Keisuke Kinoshita(NTT), Thilo von Neumann(Paderborn University), Marc Delcroix(NTT Communication Science Laboratories), Tomohiro Nakatani(NTT Corporation) and Reinhold Haeb-Umbach(Paderborn University)
Abstract:
Recently, the separation performance was greatly improved by time-domain audio source separation based on dual-path recurrent neural network (DPRNN). DPRNN is a simple but effective model for a long sequential data. It first splits the input data into short chunks and alternately applies an intra-chunk and an inter-chunk RNNs, for local and global modeling, respectively. While DPRNN is quite efficient in modeling a sequential data of the length of an utterance, i.e., about 5 to 10 second data, it is harder to apply it to longer sequences such as whole conversations consisting of multiple utterances.
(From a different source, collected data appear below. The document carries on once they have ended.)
Surrogate-model predictions

4H-SiC (P63mc), nearest-neighbour configuration of Bi occupying one C site and the O interstitial by ML-predicted HSE06 (remark: shallow levels aren't counted) -> energy of the +3/+2 transition above the valence band top 0.14 eV
β-Ga2O3, nearest-neighbor pair of Sn in place of one Ga atom and a N atom occupying an O site by ML-HSE06 (remark: shallow levels aren't counted) -> +2/+1 thermodynamic level (from VBM) 1.1 eV
Hf0.5Zr0.5O2 in hafnia's polar orthorhombic form, with Hf and Zr in alternate (001) planes, Fe on the Hf site next to substitutional Hf on the Zr sublattice by ML-estimated HSE06 (remark: shallow levels aren't counted) -> transition level above valence band (-2/-3) 5.29 eV
bixbyite In2O3, complex of a Ca atom occupying an In site and Si at an In site by estimated HSE06 (remark: shallow levels aren't counted) -> E(+1/0) − E_VBM 0.7 eV
diamond-cubic Ge, Li substituting for Ge next to Zn at a site normally held by Ge by ML-HSE06 (remark: shallow levels aren't counted) -> transition level above valence band (-1/-2) 0.2 eV
alpha-SnO (P4/nmm), interstitial H next to interstitial vanadium (V, which isn't a vacancy) by ML-hybrid DFT (HSE06) (remark: shallow levels aren't counted) -> transition level above valence band (+4/+2) 0.14 eV
cuprite Cu2O, nearest-neighbor pair of an extra, interstitial Cr atom and Ga in place of one O atom by ML-predicted HSE06 (remark: shallow levels aren't counted) -> transition level above valence band (0/-1) 2.02 eV
hexagonal La2O3, 1NN complex of an extra Mn atom between lattice sites with Al occupying one La site by surrogate HSE06 (remark: shallow levels aren't counted) -> ε(+5/+4) above the valence band maximum 1.04 eV
zinc-blende BAs, Ga atom occupying a B site beside a Be_B substitution by ML-HSE06 (remark: shallow levels aren't counted) -> thermodynamic 0/-1 level above the valence band 0.14 eV
α-quartz SiO2, complex of substitutional Be on the Si sublattice and a V_Si vacancy by estimated HSE06 (remark: shallow levels aren't counted) -> -2/-4 level, VBM-referenced 5.66 eV
bixbyite Sc2O3, Zn on Sc's site next to a vacancy of O by ML-predicted HSE06 (remark: shallow levels aren't counted) -> -2/-3 thermodynamic level (from VBM) 5.59 eV
alpha-quartz GeO2 (P3121), Sc_Ge substitution next to a cobalt atom at an interstitial site by estimated HSE06 (remark: shallow levels aren't counted) -> energy of the +2/+1 transition above the valence band top 0.46 eV
tungstenite (WS2) (P63/mmc), hafnium replacing a tungsten atom next to titanium substituting for tungsten by ML-predicted HSE06 (remark: shallow levels aren't counted) -> thermodynamic charge transition level (-2/-3) from the valence band 1.31 eV
cubic diamond (C), complex of P substituting for C and a H_i interstitial by estimated HSE06 (remark: shallow levels aren't counted) -> +2/+1 thermodynamic level (from VBM) 0.53 eV
rutile TiO2 (P42/mnm), Mo-on-Ti substitution paired with Ca on the Ti sublattice at nearest-neighbour distance by ML-predicted HSE06 (remark: shallow levels aren't counted) -> 0/-1 charge-state transition energy above the VBM 2.44 eV
α-Al2O3, Fe on Al's site next to Ge on Al's site by surrogate HSE06 (remark: shallow levels aren't counted) -> 0/-2 level, VBM-referenced 6.02 eV
wurtzite AlN, N interstitial with Mn occupying one Al site as its nearest neighbour by ML-predicted HSE06 (remark: shallow levels aren't counted) -> transition level above valence band (0/-1) 2.77 eV
β-silicon nitride, complex formed by vanadium in an interstitial position and Be on the Si site by ML-estimated HSE06 (remark: shallow levels aren't counted) -> (1-/2-) thermodynamic transition level above the valence band edge 5.36 eV
fluorite CaF2, nearest-neighbour pair of the Se_F substitutional defect and the F interstitial by surrogate HSE06 (remark: shallow levels aren't counted) -> energy of the -1/-2 transition above the valence band top 5.06 eV
bixbyite Y2O3, Cl at an O site next to Sc replacing an Y atom by ML-HSE06 (remark: shallow levels aren't counted) -> (+3/+2) level measured from the valence band maximum 0.35 eV
monoclinic HfO2, C occupying one Hf site in the first coordination shell of interstitial Li by ML-predicted HSE06 (remark: shallow levels aren't counted) -> -3/-5 charge-state transition energy above the VBM 5.5 eV
wurtzite GaN, As on N's site next to F on N's site by ML-HSE06 (remark: shallow levels aren't counted) -> (+2/0) level measured from the valence band maximum 2.37 eV
diamond cubic Si (Fd-3m), complex of titanium substituting for silicon and zinc in place of one silicon atom by surrogate HSE06 (remark: shallow levels aren't counted) -> location of ε(0/-1) above the valence band edge 0.49 eV
bulk 2H-MoS2, first-neighbour pair formed by the P-on-Mo substitution and Nb occupying one Mo site by ML-HSE06 (remark: shallow levels aren't counted) -> transition level above valence band (0/-1) 0.12 eV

To mitigate this problem, this paper proposes a multi-path RNN (MPRNN), a generalized version of DPRNN, that models the input data in a hierarchical manner. In the MPRNN framework, the input data is represented at several (>3) resolutions, each of which is modeled by a specific RNN sub-module. For example, the RNN sub-module that deals with the finest resolution may model temporal relationship within a phoneme, while the RNN sub-module handling the most coarse resolution may capture the relationship between utterances such as speaker information. We perform experiments using simulated dialogue-like mixtures and show that the proposed MPRNN outperforms the current state-of-the-art DPRNN framework.